In the message about the rlwimi-2.c patch, what does the SImode lshiftrt conversion to a DImode lshiftrt with an out AND match on rs6000?

**Text section**.
▼
Hi,
on 2024/3/1 10:41, HAO CHEN GUI wrote:
> Hi,
> This patch fixes regression cases in gcc.target/powerpc/rlwimi-2.c. In
> combine pass, SImode (subreg from DImode) lshiftrt is converted to DImode
> lshiftrt with an out AND. It matches a DImode rotate and mask insert on
> rs6000.
>
> Trying 2 -> 7:
> 2: r122:DI=r129:DI
> REG_DEAD r129:DI
> 7: r125:SI=r122:DI#0 0>>0x1f
> REG_DEAD r122:DI
> Failed to match this instruction:
> (set (subreg:DI (reg:SI 125 [ x ]) 0)
> (zero_extract:DI (reg:DI 129)
> (const_int 32 [0x20])
> (const_int 1 [0x1])))
> Successfully matched this instruction:
> (set (subreg:DI (reg:SI 125 [ x ]) 0)
> (and:DI (lshiftrt:DI (reg:DI 129)
> (const_int 31 [0x1f]))
> (const_int 4294967295 [0xffffffff])))
>
> This conversion blocks the further combination which combines to a SImode
> rotate and mask insert insn.
>
> Trying 9, 7 -> 10:
> 9: r127:SI=r130:DI#0&0xfffffffffffffffe
> REG_DEAD r130:DI
> 7: r125:SI#0=r129:DI 0>>0x1f&0xffffffff
> REG_DEAD r129:DI
> 10: r124:SI=r127:SI|r125:SI
> REG_DEAD r125:SI
> REG_DEAD r127:SI
> Failed to match this instruction:
> (set (reg:SI 124)
▲
**Extracted data**.
▼
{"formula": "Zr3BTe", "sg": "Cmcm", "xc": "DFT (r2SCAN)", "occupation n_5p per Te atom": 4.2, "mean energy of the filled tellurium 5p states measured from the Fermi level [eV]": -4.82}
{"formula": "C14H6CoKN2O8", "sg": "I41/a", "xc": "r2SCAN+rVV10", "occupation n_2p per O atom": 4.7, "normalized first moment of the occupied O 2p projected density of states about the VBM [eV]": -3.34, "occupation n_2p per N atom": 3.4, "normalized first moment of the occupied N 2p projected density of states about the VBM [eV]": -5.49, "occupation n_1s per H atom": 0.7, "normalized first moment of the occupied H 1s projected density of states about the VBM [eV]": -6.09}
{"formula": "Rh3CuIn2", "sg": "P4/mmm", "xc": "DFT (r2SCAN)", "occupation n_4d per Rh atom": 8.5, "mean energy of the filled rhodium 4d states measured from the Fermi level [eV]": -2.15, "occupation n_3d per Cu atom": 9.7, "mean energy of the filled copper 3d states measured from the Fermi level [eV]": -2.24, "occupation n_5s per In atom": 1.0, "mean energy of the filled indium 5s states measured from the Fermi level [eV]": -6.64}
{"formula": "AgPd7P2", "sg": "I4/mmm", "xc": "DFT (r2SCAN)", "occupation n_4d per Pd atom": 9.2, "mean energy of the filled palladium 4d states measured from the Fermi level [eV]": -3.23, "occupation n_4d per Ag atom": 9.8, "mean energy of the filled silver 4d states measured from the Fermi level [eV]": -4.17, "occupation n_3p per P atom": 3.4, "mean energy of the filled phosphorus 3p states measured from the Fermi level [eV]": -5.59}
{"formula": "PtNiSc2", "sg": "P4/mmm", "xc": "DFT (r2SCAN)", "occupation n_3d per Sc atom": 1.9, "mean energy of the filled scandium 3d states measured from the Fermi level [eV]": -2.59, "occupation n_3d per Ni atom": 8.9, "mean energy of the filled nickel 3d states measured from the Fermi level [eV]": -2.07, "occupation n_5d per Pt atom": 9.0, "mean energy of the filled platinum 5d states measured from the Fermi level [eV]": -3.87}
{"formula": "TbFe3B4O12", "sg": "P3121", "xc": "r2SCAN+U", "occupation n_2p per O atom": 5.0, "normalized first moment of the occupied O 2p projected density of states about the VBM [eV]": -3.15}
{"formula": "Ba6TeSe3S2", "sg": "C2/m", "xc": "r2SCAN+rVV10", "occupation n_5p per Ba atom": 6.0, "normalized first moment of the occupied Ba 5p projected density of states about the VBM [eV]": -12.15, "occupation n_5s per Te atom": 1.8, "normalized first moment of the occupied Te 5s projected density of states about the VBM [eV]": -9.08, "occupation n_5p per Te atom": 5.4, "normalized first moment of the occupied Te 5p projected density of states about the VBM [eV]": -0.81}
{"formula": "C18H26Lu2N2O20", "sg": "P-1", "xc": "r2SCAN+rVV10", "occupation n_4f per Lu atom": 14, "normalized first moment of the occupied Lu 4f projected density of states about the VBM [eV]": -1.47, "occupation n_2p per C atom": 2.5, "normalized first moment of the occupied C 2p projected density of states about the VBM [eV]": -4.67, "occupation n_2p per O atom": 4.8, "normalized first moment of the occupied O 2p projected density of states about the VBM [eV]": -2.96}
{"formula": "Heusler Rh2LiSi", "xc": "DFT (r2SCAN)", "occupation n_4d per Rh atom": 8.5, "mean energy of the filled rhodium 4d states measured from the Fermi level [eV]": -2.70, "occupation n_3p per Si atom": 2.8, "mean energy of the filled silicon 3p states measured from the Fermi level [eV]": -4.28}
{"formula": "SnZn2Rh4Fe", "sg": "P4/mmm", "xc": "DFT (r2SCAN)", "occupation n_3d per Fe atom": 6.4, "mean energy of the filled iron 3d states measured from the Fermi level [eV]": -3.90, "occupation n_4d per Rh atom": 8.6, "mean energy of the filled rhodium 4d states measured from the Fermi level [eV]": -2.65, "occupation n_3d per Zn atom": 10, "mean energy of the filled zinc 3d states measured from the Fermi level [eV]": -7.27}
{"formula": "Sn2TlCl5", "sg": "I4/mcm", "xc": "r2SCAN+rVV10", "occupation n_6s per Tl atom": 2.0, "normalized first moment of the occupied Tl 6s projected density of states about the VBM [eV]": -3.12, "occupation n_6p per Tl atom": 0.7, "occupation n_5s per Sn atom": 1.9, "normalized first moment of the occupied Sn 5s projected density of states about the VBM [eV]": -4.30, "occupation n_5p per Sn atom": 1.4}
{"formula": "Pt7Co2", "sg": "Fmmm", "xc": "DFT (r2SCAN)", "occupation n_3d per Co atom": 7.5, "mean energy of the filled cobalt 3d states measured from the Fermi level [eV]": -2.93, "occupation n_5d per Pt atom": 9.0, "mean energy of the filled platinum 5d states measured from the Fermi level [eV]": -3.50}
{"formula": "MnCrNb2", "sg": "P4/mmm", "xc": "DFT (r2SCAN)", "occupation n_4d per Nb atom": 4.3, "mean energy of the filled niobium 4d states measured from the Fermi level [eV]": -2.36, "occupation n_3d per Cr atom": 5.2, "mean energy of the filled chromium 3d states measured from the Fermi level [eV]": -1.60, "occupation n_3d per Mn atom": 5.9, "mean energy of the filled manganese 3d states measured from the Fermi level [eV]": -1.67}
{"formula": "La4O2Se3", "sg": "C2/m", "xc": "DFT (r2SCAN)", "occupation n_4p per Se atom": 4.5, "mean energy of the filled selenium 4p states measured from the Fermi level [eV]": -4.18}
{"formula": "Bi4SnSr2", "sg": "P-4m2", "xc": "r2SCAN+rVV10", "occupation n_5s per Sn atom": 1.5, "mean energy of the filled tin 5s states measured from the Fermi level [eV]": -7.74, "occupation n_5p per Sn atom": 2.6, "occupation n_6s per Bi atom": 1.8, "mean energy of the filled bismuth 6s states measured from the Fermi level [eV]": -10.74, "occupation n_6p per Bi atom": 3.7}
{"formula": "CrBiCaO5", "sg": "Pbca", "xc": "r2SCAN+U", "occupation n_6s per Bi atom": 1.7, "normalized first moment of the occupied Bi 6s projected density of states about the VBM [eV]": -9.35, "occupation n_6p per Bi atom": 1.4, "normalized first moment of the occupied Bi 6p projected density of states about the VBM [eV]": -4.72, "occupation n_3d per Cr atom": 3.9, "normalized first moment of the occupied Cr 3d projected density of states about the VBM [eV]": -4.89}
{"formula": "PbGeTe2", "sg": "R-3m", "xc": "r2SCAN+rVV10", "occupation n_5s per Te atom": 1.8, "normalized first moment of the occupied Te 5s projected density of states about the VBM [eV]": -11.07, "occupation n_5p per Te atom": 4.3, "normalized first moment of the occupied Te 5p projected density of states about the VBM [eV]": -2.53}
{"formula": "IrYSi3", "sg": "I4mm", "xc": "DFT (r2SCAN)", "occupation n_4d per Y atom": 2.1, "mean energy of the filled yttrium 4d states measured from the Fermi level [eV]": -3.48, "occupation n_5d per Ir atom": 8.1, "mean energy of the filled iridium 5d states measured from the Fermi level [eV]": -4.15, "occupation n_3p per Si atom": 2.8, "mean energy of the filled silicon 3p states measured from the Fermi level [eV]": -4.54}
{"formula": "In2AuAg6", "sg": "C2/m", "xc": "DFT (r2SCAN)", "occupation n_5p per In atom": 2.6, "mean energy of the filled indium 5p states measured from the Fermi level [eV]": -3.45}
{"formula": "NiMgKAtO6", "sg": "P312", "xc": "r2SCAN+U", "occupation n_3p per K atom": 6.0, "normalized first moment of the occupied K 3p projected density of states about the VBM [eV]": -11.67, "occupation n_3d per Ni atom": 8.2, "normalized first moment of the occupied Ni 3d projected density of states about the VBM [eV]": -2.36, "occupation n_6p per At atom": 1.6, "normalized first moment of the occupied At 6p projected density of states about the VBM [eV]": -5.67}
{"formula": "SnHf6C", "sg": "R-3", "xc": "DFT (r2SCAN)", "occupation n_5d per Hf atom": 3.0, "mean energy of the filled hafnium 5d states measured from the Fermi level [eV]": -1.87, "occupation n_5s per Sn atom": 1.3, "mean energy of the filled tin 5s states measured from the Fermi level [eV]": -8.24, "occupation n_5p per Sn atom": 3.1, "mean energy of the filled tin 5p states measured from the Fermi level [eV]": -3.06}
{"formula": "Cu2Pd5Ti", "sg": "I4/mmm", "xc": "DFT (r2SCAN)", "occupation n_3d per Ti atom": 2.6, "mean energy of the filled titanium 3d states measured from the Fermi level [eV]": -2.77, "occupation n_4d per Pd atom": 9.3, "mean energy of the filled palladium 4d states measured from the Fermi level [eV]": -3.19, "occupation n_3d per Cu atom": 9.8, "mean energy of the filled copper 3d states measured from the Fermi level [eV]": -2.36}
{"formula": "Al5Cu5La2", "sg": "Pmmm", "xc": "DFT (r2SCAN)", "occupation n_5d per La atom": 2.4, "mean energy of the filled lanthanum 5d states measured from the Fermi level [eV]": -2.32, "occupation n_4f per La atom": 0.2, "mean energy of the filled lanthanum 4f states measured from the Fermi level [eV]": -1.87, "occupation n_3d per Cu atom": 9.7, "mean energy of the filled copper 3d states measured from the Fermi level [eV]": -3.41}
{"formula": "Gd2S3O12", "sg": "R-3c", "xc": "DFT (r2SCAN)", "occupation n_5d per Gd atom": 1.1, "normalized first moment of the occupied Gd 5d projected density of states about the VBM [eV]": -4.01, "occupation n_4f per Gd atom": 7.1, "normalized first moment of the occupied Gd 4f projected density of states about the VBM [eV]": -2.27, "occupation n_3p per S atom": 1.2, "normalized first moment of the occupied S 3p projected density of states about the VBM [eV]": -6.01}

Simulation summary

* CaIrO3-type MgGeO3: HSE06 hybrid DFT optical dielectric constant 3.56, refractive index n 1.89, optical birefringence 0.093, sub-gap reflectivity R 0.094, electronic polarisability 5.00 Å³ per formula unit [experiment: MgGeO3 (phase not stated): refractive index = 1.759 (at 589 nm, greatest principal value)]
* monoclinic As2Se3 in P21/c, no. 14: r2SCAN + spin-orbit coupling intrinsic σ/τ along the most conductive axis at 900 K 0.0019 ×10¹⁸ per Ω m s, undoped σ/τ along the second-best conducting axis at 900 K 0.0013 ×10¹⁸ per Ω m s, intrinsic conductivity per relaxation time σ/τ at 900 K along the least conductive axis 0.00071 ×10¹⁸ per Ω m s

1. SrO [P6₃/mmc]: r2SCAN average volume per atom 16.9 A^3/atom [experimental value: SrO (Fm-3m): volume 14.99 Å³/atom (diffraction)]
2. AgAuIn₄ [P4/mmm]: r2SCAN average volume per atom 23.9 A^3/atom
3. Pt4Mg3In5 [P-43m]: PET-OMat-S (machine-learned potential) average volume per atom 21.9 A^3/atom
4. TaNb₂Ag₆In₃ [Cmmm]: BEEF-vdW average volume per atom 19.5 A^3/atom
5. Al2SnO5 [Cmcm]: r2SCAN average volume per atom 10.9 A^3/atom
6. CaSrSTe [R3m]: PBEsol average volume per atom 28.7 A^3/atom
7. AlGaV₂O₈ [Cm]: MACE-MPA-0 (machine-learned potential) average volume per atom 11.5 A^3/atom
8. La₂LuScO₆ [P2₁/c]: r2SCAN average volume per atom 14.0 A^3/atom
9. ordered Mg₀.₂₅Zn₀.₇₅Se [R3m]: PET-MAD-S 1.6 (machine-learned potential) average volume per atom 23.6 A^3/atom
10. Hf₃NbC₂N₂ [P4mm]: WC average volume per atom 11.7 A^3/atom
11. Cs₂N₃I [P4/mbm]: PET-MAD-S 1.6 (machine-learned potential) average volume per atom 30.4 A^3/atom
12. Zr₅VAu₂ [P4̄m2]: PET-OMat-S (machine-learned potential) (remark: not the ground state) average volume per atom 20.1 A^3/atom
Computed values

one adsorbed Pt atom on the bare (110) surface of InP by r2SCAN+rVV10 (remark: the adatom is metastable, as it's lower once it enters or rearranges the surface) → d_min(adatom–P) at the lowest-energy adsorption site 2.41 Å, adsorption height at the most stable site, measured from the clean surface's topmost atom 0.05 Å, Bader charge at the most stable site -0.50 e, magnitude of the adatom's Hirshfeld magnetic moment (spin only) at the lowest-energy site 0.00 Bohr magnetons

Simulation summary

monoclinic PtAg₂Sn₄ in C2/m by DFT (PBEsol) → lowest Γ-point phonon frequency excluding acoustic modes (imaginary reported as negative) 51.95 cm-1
▲
**Solution to this task**.
A DImode rotate and mask insert.